**Work task**. Using the records below, write out again exactly the lines that begin at the line containing "HfZrO4 [R-3m] by" and end at the line containing "cubic ordered GaP0.5As0.5", and no other lines.

**Given information**.
Calculated properties

| formula | symmetry | functional | remark | net magnetic moment μ [μB per atom] |
|---|---|---|---|---|
| MnMoN | Pmn21 | PBEsol | - | 0.00 |
| F7LaRu | P21/c | r2SCAN+rVV10 | the magnetic order is undecided | 0.22 |
| Fe3Sn4V3 | R3m | r2SCAN | the magnetic order is undecided | 0.00 |
| CoGe2Ni2 | Pmn21 | r2SCAN | - | 0.00 |
| MgO6Os2 | P42/mnm | r2SCAN | - | 0.00 |
| IrMn | P63/mmc | r2SCAN | - | 0.00 |
| Co4GeSi | Pmn21 | r2SCAN | - | 0.54 |
| MgRu2Se5 | Pmn21 | r2SCAN+rVV10 | - | 0.00 |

trigonal PbSnMoO6 [P312, no. 149] by HSE06@PBE -> computed energy gap 2.0 eV
monoclinic CaMgZnN2 [P2/c, no. 13], on the lattice of SrMgZnN2 by PBE0 -> computed energy gap 2.6 eV; vs expt.: unstrained CaMgZnN2 (alloy, P-3m1): band gap = 2.45 eV (300 K, band-to-band photoluminescence peak)
zinc blende magnesium telluride by revPBE+D3(BJ) -> computed energy gap 2.7 eV; vs expt.: band gap = 3.67 eV (2 K)
Ga2NP [P-6m2] by HSE03 -> computed energy gap 0.0 eV
tetragonal ordered Hf0.5Ti0.5S2 [P-4m2, no. 115], at 8 GPa by mBJ -> computed energy gap 0.9 eV
HfZrO4 [R-3m] by PW91 -> computed energy gap 3.4 eV
cubic ordered GaP0.5As0.5 [F-43m, no. 216] by LDA -> computed energy gap 0.9 eV; vs expt.: GaP0.5As0.5 (alloy, F-43m): band gap = 2.0 eV (300 K)
InY2AlN4 [P-4m2], +1% uniaxial strain along [100] by GW (G₀W₀@PBE) -> computed energy gap 0.7 eV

Computed values

formula	space group	theory	result
Rh6In2Sn3B2	P-62m	r2SCAN	interband ε2 (3 eV) 13; interband ε2 (5 eV) 9.9
LaRhP	I41md, #109	r2SCAN	colour CIELAB (L*) 77; colour CIELAB (a*) 0.00; colour CIELAB (b*) 7; colour CIELAB (C*) 7
YPdF6	P-1, #2	r2SCAN	electron mass (at 5° from c) 7.0 m_e; electron mass (at 5° from b) 11 m_e
Ti2NiPtGa2	P-6m2, #187	r2SCAN	states at the Fermi level 0.48 per eV per atom
Sr2Ir3In5	Cmc21, #36	r2SCAN	plasma frequency 3.03 eV; rms Fermi velocity 4.13 ×10⁵ m/s; resistivity times mean free path 23.0 ×10⁻¹⁶ Ω m²; lowest plasma frequency 1.70 eV; highest plasma frequency 4.07 eV; resistivity times mean free path along best axis 12.8 ×10⁻¹⁶ Ω m²
YHf5	P-62m, #189	r2SCAN	interband ε2 (0.5 eV) 33; interband ε2 (0.75 eV) 35; interband ε2 (1 eV) 43; interband ε2 (1.25 eV) 33; interband ε2 (1.5 eV) 26; interband ε2 (2 eV) 25
BaMg3In3	Pmmn	r2SCAN	shear modulus 25.3 GPa; Young's modulus 62.5 GPa; Poisson ratio 0.23; density 4.81 g/cm³; hydrostatic bulk modulus 38.5 GPa; universal anisotropy index 0.46
ScAl2	P63/mmc	r2SCAN	reflectance (450 nm) 54 %; reflectance (550 nm) 62 %; reflectance (633 nm) 62 %; reflectance (650 nm) 61 %
Y2ZnInAl	P21/m, #11	r2SCAN	mean Bader charge (Y) 1.49 e; mean Bader charge (Zn) -1.31 e; mean Bader charge (In) -1.77 e; mean Bader charge (Al) 0.09 e
half-Heusler YAuSn	F-43m	HSE06	calculated band gap 0.19 eV
Ba6Sn2N	P21/c, #14	r2SCAN	bulk over shear modulus 1.29; longitudinal sound speed 2.78 km/s; transverse sound speed 1.72 km/s; mean sound speed 1.89 km/s; Debye temperature 165 K; minimum lattice thermal conductivity 0.30 W/(m K)
Ni2RhGe	Fmmm, #69	r2SCAN	states at the Fermi level per eV per atom of its element (Ni 3d) 0.63; states at the Fermi level per eV per atom of its element (Rh 4d) 0.56; states at the Fermi level per eV per atom of its element (Ge 4s) 0.052; states at the Fermi level per eV per atom of its element (Ge 4p) 0.085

Computed values

formula; system; theory; remark; result
Cu substituting for one Rh atom 2.2 Å beneath the stepped Rh(211) surface; -; r²SCAN+rVV10 on rescaled rev-vdW-DF2 geometries; "the same calculation in rev-vdW-DF2 missed its lab check on pure metals; the slab may have a lower magnetic state"; "substitution energy (Cu taken from solid Cu, Rh returned to solid Rh) 0.08 eV; segregation energy (from the like site 4.5 Å deep, negative if this site is favored) -0.32 eV"
Mg in place of one Cu atom 1.8 Å below the Cu(100) surface; -; r²SCAN+rVV10 on rescaled rev-vdW-DF2 geometries; the same calculation in rev-vdW-DF2 missed its lab check on pure metals; "substitution energy (Mg taken from solid Mg, Cu returned to solid Cu) 0.05 eV; segregation energy (from the like site 5.4 Å deep, negative if this site is favored) -0.01 eV"
Pt in place of one Pd atom 1.9 Å below the Pd(100) surface; -; BEEF-vdW on rescaled rev-vdW-DF2 geometries; the same calculation in rev-vdW-DF2 missed its lab check on pure metals; "substitution energy (Pt taken from solid Pt, Pd returned to solid Pd) -0.05 eV; segregation energy (from the like site 3.9 Å deep, negative if this site is favored) 0.02 eV"
CsCl-type RuSi(110) slab with one Hf-for-Ru substitution 0.2 Å below its Ru/Si-terminated surface; -; RPBE on rescaled rev-vdW-DF2 geometries; the same calculation in rev-vdW-DF2 missed its lab check on pure metals; "substitution energy (Hf taken from solid Hf, Ru returned to solid Ru) -0.08 eV; segregation energy (from the like site 4.2 Å deep, negative if this site is favored) -1.76 eV"
one C atom in Mo(111) (substitutional site, top surface layer); relaxed C position: off-site; rev-vdW-DF2; this method missed its lab check on pure metals; "substitution energy (C taken from gaseous CH4 minus 2 H2, Mo returned to solid Mo) 1.54 eV; segregation energy (from the like site 5.2 Å deep, negative if this site is favored) -2.24 eV"
Al on Ta's site in amorphous TaN; mean over sites; PBEsol on r²SCAN geometries; "not checked against measurements; a learned potential made the glass"; substitution energy (against bulk Al and bulk Ta) 0.88 eV
Ta substituting for one Ir atom 4.6 Å beneath the stepped Ir(211) surface; -; rev-vdW-DF2; this method missed its lab check on pure metals; substitution energy (Ta taken from solid Ta, Ir returned to solid Ir) -2.00 eV
Ti5Si3(0001) slab with one C atom substituted at the Si site 5.1 Å below its Si/Ti-terminated surface; -; r²SCAN+rVV10 on rescaled rev-vdW-DF2 geometries; "the same calculation in rev-vdW-DF2 missed its lab check on pure metals; the slab may have a lower magnetic state"; substitution energy (C taken from gaseous CH4 minus 2 H2, Si returned to solid Si) 3.19 eV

**Written solution**.
HfZrO4 [R-3m] by PW91 -> computed energy gap 3.4 eV
cubic ordered GaP0.5As0.5 [F-43m, no. 216] by LDA -> computed energy gap 0.9 eV; vs expt.: GaP0.5As0.5 (alloy, F-43m): band gap = 2.0 eV (300 K)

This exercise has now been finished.